The monetary value of cards can range from a few to several hundred dollars – and even more.
The most-expensive card ever printed for ‘Magic: The Gathering is Black Lotus. With only 1,100 ever printed, a single card can retail for as much as $100,000.
"It's almost like an investment. I call it a stock market, but it's an investment. It allows the player to play games and switch decks and actually hold value of what they have," Joe Lokrantz, the former owner of Legendary Table Top Games in Eau Claire, said to WEAU 13 News on Wednesday.
Lokrantz still dabbles in trading card games on occasion, but a burglary at his store in 2015 took a hit to that side passion.
According to a criminal complaint filed in Eau Claire County on Wednesday, 23-year-old Tyler Gehrmann from St.

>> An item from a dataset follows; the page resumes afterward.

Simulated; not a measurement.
{"formula": "Li3Fe2GaO6", "space_group": "P-3m1", "property": "relaxed structure and formation energy", "method": {"name": "r²SCAN+U (U = 2.5 eV on Fe)", "program": "dft", "known_error": "On oxides and halides with a U in our tests, it missed measured formation enthalpies by 0.03 eV per atom and volumes by 1% on average. Its competing phases and elements may have used any of our builds. Put on one zero, their energies agreed within 0.13 meV per atom in nine of ten, but about one magnetic run in fifty ended in another state."}, "notes": ["A learned potential took the relaxation's first steps, and DFT finished it. No distortion of lower symmetry was looked for, except any that an order of spins or orbitals brings, so the crystal may be unstable against one.", "The hull is built from a list of measured and predicted phases of these elements, in the same method. Most of those were relaxed by a learned potential and then loosely by DFT, which in a few left the potential's cell as it was.", "The energies of the metals with a U, and of O₂, F₂ and Cl₂, each have a shift that is fitted to measured formation enthalpies.", "A label such as Li1 counts that element's sites, in the structure's order.", "The formation energy is relative to bcc Li, Fe's fitted energy, α-Ga and O₂'s fitted energy.", "Our list of phases has no other structure of this formula, so none was compared.", "In our tests on oxides, the gap in r²SCAN with a U missed measured ones by 0.5 eV on average, and was about as often too wide as too narrow.", "r²SCAN+U can choose the wrong magnetic order, or give one to a crystal that really has none."], "values": {"formation_energy_eV_per_atom": -2.031, "energy_above_hull_meV_per_atom": 32, "band_gap_eV": 1.81, "gap_is_direct": false, "least_direct_gap_eV": 2.01, "density_g_per_cm3": 4.57, "volume_Å3_per_atom": 9.03, "magnetic_order": "antiferromagnetic", "kind_of_order_is_decided_in_this_method": true, "net_moment_μB_per_formula_unit": 0.0, "dimensions_of_bonding": 3, "is_polar": false, "nearest_neighbours_Å": {"Ga–O": 2.01, "Fe–O": 2.03, "Li–O": 2.14}, "neighbours": {"Li1 and Li2": "6 O at 2.14 to 2.15 Å [LiO₆ octahedron, angles 86 to 94°]", "Fe": "6 O at 2.03 Å [FeO₆ octahedron]", "Ga": "6 O at 2.01 Å [GaO₆ octahedron, angles 86 to 94°]", "O1 and O2": "3 Fe at 2.03 Å and 3 Li at 2.14 Å", "O3": "3 Ga at 2.01 Å and 3 Li at 2.15 Å"}, "shortest_distances_of_other_pairs_Å": {"Li–Ga": 2.93, "Li–Li": 2.94, "Fe–Fe": 2.94, "Ga–Ga": 2.94, "Li–Fe": 2.96}, "lowest_mixture_of_other_formulas": [{"formula": "LiFeO2", "space_group": "I4_1/amd", "share_of_atoms": 0.667, "formation_energy_eV_per_atom": -1.949, "structure_is_from": "the Materials Project"}, {"formula": "LiGaO2", "space_group": "Pna2_1", "share_of_atoms": 0.333, "formation_energy_eV_per_atom": -2.291, "structure_is_from": "the Materials Project"}], "energy_above_that_mixture_meV_per_atom": 32}, "structure": {"cell": {"a": 2.939, "c": 14.483}, "sites": [["Li", "1a", 0, 0, 0], ["Li", "2d", "1/3", "2/3", 0.3347], ["Fe", "2d", "1/3", "2/3", 0.8326], ["Ga", "1b", 0, 0, 0.5], ["O", "2c", 0, 0, 0.2449], ["O", "2d", "1/3", "2/3", 0.09], ["O", "2d", "1/3", "2/3", 0.5738]], "relaxed_in": "r²SCAN+U (U = 2.5 eV on Fe)", "before_relaxation": {"source": "a calculated one, made by putting other elements into a structure from the Materials Project or the Crystallography Open Database and relaxing it with the learned potential PET-OMat", "space_group": "P-3m1", "cell": {"a": 2.966, "c": 14.691}, "sites": [["Li", "1a", 0, 0, 0], ["Li", "2d", "1/3", "2/3", 0.3335], ["Fe", "2d", "1/3", "2/3", 0.8331], ["Ga", "1b", 0, 0, 0.5], ["O", "2c", 0, 0, 0.2441], ["O", "2d", "1/3", "2/3", 0.0902], ["O", "2d", "1/3", "2/3", 0.5746]]}}, "notes_on_the_results": {"notes": ["Through its 6 O, Li1 shares edges with 6 Li and 6 Fe, and corners with 6 Fe. Through its 6 O, Li2 shares edges with 6 Li, 3 Fe and 3 Ga, and corners with 3 Fe and 3 Ga. Through its 6 O, Fe shares edges with 6 Li and 6 Fe, and corners with 6 Li. Through its 6 O, Ga shares edges with 6 Li and 6 Ga, and corners with 6 Li.", "Occupations of the d shells' natural orbitals, out of 1 for each spin, with U = 2.5 eV on Fe: Fe, majority 1.00 × 3, 0.99 × 2 and minority 0.28 × 2, 0.09 × 2, 0.08.", "The band gap is indirect, from A to L. The least direct gap lies at L."]}, "run_times": {"relaxation_and_ground_state": ["r²SCAN+U single point, 13 runs (spin-polarised): from 9 s (12 atoms, 98 k-points, light settings) to 34 s (12 atoms, 441 k-points) on 4 vCPUs (Intel Xeon), summing to 4.2 min.", "r²SCAN+U single point (48 atoms, 24 k-points, spin-polarised, light settings): 11 s on 16 vCPUs (AMD EPYC).", "r²SCAN+U relaxation, 2 runs (12 atoms, 128 k-points, spin-polarised): 11 s (7 steps) and 12 s (6 steps) on 16 vCPUs (Intel Xeon).", "r²SCAN+U search for the lowest filling of the orbitals (12 atoms, 25 k-points, spin-polarised, light settings): 90 s on 4 vCPUs (Intel Xeon).", "r²SCAN+U single point (12 atoms, 98 k-points, light settings): 11 s on 4 vCPUs (Intel Xeon).", "r²SCAN+U single point with band energies, 2 runs (12 atoms, 441 k-points, spin-polarised): 19 s (bands at 80 k-points) and 19 s (bands at 54 k-points) on 16 vCPUs (Intel Xeon).", "Together these used 43 vCPU-minutes."]}}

Cloud, Minn. was charged with one count of burglary tied to the incident.
The complaint accuses Gehrmann of taking specific high-dollar "Magic: The Gathering" cards, valued between $10,000- 15,000. It also links him to a 2016 break-in at Trucker's Union on Water St. in Eau Claire.
"I was knocked down but not knocked out. It did take out my business I did lose it at the end of the year,” Lokrantz said. “Wasn't able to really come back from it, but a few years later, I have not forgotten the game nor the community, which is an excellent community."
For those that play any of these games, the overall joy can be worth more than the value of a card.
"It can get pretty crazy. I'm not as competitive as I used to be, but I don't like losing either," Chaffee said.